Scotland's first space satellite has been launched successfully in Kazakhstan.

UKube-1 was launched at 5pm UK time on 8 July from Baikonur Cosmodrome, Kazakhstan, aboard a Russian Soyuz-2 rocket.

The nanosatellite, designed and manufactured by Clyde Space, is about the size of a shoe box and features GPS devices aimed at measuring space weather, as well as a camera that will take images of the Earth.

Craig Clark, Clyde Space chief executive, said: "This is a very significant day for Clyde Space and we are now looking forward to more space missions and further success.

"It is fantastic that a spacecraft designed, built and tested in Scotland by a Scottish company has been so successful and I'd like to thank everyone who backed us and contributed to this amazing project."

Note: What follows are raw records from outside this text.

Relaxed structures from a DFT study of Pb on Si's site at the extrinsic stacking fault on (111) in SiC (F-43m)

They can include metastable forms and reference structures, such as a clean host or a free molecule. Learned potentials proposed many of the starting structures, and made any amorphous part.

A guest at one site (C120PbSi119), relaxed in r2SCAN:
240
Lattice="9.2414 -5.3355 0 0 10.671 0 0 0 25.1666" pbc="T T T"
C 4.622 -2.668 1.877
C 7.702 -2.668 1.877
C 0.001 0 1.878
C 3.08 0 1.877
C 6.161 0 1.876
C 1.54 2.667 1.877
C 4.621 2.667 1.877
C 7.702 2.668 1.877
C 0.001 5.336 1.877
C 3.081 5.335 1.876
C 6.162 5.335 1.877
C 1.541 8.004 1.877
Si 6.162 -3.557 2.503
Si 1.541 -0.889 2.503
Si 4.621 -0.889 2.501
Si 7.702 -0.89 2.501
Si 0.001 1.778 2.503
Si 3.08 1.778 2.503
Si 6.162 1.779 2.501
Si 1.541 4.446 2.501
Si 4.622 4.446 2.501
Si 7.702 4.446 2.503
Si 0.001 7.115 2.503
Si 3.081 7.114 2.501
C 6.162 -3.557 4.388
C 1.541 -0.889 4.389
C 4.621 -0.888 4.385
C 7.702 -0.89 4.385
C 0.001 1.778 4.389
C 3.081 1.778 4.388
C 6.163 1.779 4.385
C 1.541 4.445 4.385
C 4.622 4.447 4.385
C 7.702 4.446 4.389
C 0.001 7.115 4.388
C 3.08 7.114 4.385
Si 7.703 -4.447 5.016
Si 3.081 -1.779 5.012
Si 6.16 -1.778 5.01
Si 1.54 0.889 5.016
Si 4.623 0.891 5.01
Si 7.702 0.887 5.01
Si 0.001 3.557 5.012
Si 3.083 3.558 5.01
Si 6.161 3.557 5.012
Si 1.541 6.223 5.01
Si 4.62 6.226 5.01
Si 0.001 8.894 5.016
C 7.702 -4.446 6.903
C 3.081 -1.778 6.897
C 6.157 -1.777 6.893
C 1.541 0.889 6.903
C 4.625 0.892 6.893
C 7.702 0.884 6.893
C 0.001 3.557 6.897
C 3.086 3.559 6.893
C 6.162 3.557 6.897
C 1.54 6.22 6.893
C 4.617 6.228 6.893
C 0.001 8.893 6.903
Si 4.62 -2.667 7.525
Si 7.695 -2.663 7.517
Si 0.001 0 7.538
Si 3.089 0.003 7.517
Si 6.162 0 7.522
Si 1.547 2.673 7.517
Si 4.623 2.669 7.525
Si 7.701 2.66 7.517
Si 0.001 5.334 7.525
Si 3.081 5.336 7.522
Si 6.154 5.339 7.517
Si 1.542 7.995 7.517
C 4.621 -2.668 9.414
C 7.69 -2.656 9.395
C 0.001 0 9.444
C 3.097 0.005 9.395
C 6.162 0 9.408
C 1.553 2.679 9.395
C 4.621 2.668 9.414
C 7.698 2.651 9.395
C 0.001 5.336 9.414
C 3.081 5.336 9.408
C 6.145 5.34 9.395
C 1.545 7.987 9.395
Si 6.163 -3.558 10.041
Si 1.58 -0.912 10.011
Si 4.63 -0.89 10.046
Si 7.698 -0.881 10.046
Si 0.001 1.824 10.011
Si 3.08 1.778 10.041
Si 6.156 1.771 10.046
Si 4.612 4.445 10.046
Si 7.663 4.424 10.011
Si 1.544 4.455 10.046
Si 0.001 7.115 10.041
Si 3.087 7.107 10.046
C 6.171 -3.563 11.941
C 1.752 -1.011 11.859
C 4.659 -0.899 11.944
C 7.692 -0.851 11.944
C 3.071 1.773 11.941
C 6.134 1.751 11.944
C 0.001 2.023 11.859
C 7.49 4.324 11.859
C 4.583 4.436 11.944
C 1.551 4.484 11.944
C 0.001 7.126 11.941
C 3.109 7.086 11.944
Si 4.631 -2.673 12.57
Si 7.684 -2.614 12.566
Pb 0.001 0 12.595
Si 3.136 -0.011 12.566
Si 6.161 0 12.575
Si 7.664 2.626 12.566
Si 1.558 2.721 12.566
Si 4.612 2.662 12.57
Si 0.001 5.346 12.57
Si 3.081 5.336 12.575
Si 6.106 5.324 12.566
Si 1.578 7.961 12.566
C 4.623 -2.668 14.463
C 7.703 -2.669 14.464
C 3.079 0 14.464
C 6.161 0 14.465
C 1.539 2.666 14.464
C 4.62 2.667 14.463
C 7.702 2.67 14.464
C 0 5.337 14.463
C 3.081 5.336 14.465
C 6.163 5.335 14.464
C 1.54 8.005 14.464
C 0 0 14.743
Si 3.082 -1.779 15.1
Si 6.161 -1.777 15.1
Si 4.622 0.889 15.1
Si 7.701 0.888 15.1
Si 0 3.558 15.1
Si 3.081 3.558 15.1
Si 6.161 3.557 15.1
Si 1.542 6.224 15.1
Si 4.62 6.224 15.1
Si 7.678 -4.432 15.159
Si 1.565 0.903 15.159
Si 0 8.865 15.159
C 7.682 -4.435 17.036
C 3.079 -1.777 16.997
C 6.16 -1.777 16.994
C 1.561 0.901 17.036
C 4.623 0.89 16.994
C 7.701 0.887 16.994
C 0 3.555 16.997
C 3.082 3.559 16.994
C 6.163 3.558 16.997
C 1.541 6.223 16.994
C 4.619 6.226 16.994
C 0 8.87 17.036
Si 4.62 -2.667 17.62
Si 7.697 -2.66 17.636
Si 0 0 17.629
Si 3.09 0 17.636
Si 6.161 0 17.62
Si 1.545 2.676 17.636
Si 4.622 2.668 17.62
Si 7.697 2.66 17.636
Si 0 5.335 17.62
Si 3.081 5.336 17.62
Si 6.152 5.336 17.636
Si 1.545 7.996 17.636
C 4.622 -2.668 19.508
C 7.701 -2.662 19.517
C 0 0 19.514
C 3.086 -0.003 19.517
C 6.161 0 19.508
C 1.541 2.673 19.517
C 4.62 2.667 19.508
C 7.697 2.665 19.517
C 0 5.337 19.508
C 3.081 5.336 19.508
C 6.156 5.333 19.517
C 1.545 8.001 19.517
Si 6.161 -3.557 20.138
Si 1.542 -0.89 20.139
Si 4.624 -0.891 20.139
Si 7.702 -0.886 20.139
Si 0 1.78 20.139
Si 3.081 1.779 20.138
Si 6.158 1.777 20.139
Si 1.54 4.45 20.139
Si 4.618 4.444 20.139
Si 7.7 4.446 20.139
Si 0 7.114 20.138
Si 3.084 7.113 20.139
C 6.161 -3.557 22.023
C 1.541 -0.89 22.024
C 4.623 -0.89 22.023
C 7.702 -0.887 22.023
C 0 1.779 22.024
C 3.081 1.779 22.023
C 6.159 1.778 22.023
C 1.54 4.448 22.023
C 4.619 4.445 22.023
C 7.701 4.446 22.024
C 0 7.114 22.023
C 3.083 7.113 22.023
Si 7.702 -4.446 22.648
Si 3.082 -1.779 22.648
Si 6.162 -1.779 22.649
Si 1.541 0.889 22.648
Si 4.621 0.888 22.649
Si 7.701 0.89 22.649
Si 0 3.558 22.648
Si 3.08 3.557 22.649
Si 6.16 3.556 22.648
Si 1.541 6.226 22.649
Si 4.622 6.224 22.649
Si 0 8.893 22.648
C 7.702 -4.446 24.533
C 3.081 -1.779 24.533
C 6.162 -1.779 24.534
C 1.541 0.889 24.533
C 4.621 0.889 24.534
C 7.701 0.89 24.534
C 0 3.557 24.533
C 3.08 3.557 24.534
C 6.161 3.557 24.533
C 1.541 6.225 24.534
C 4.622 6.224 24.534
C 0 8.893 24.533
Si 4.622 -2.668 25.159
Si 7.702 -2.668 25.159
Si 0 0 25.159
Si 3.081 0 25.159
Si 6.161 0 25.158
Si 1.54 2.668 25.159
Si 4.621 2.667 25.159
Si 7.702 2.668 25.159
Si 0 5.336 25.159
Si 3.081 5.336 25.158
Si 6.162 5.335 25.159
Si 1.541 8.004 25.159

A guest at one site (C120PbSi119), relaxed in r2SCAN:
240
Lattice="9.2414 -5.3355 0 0 10.671 0 0 0 25.1666" pbc="T T T"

The satellite is part of the national collaborative CubeSat programme and will also carry a payload of five experiments that UK students and the public can interact with.

It will orbit at a distance of about 635km and the mission is due to last for a year, although the satellite itself will have a life-span of up to five years.

Andrew Strain, vice-president of engineering at Clyde Space, recently returned from Baikonur where he supervised the integration of UKube-1 on to the rocket at Launch Site 31.

He said: "After four years working on the UKube project, it's fantastic to have launched successfully and we now look forward to getting the first contact from the satellite which is expected around 10pm tonight.

"This is very exciting day for all of us at Clyde Space and we look forward to further major developments as the company progresses."

The launch was welcomed by First Minister Alex Salmond who heralded it as "one nanosatellite and one giant leap for Scottish space exploration".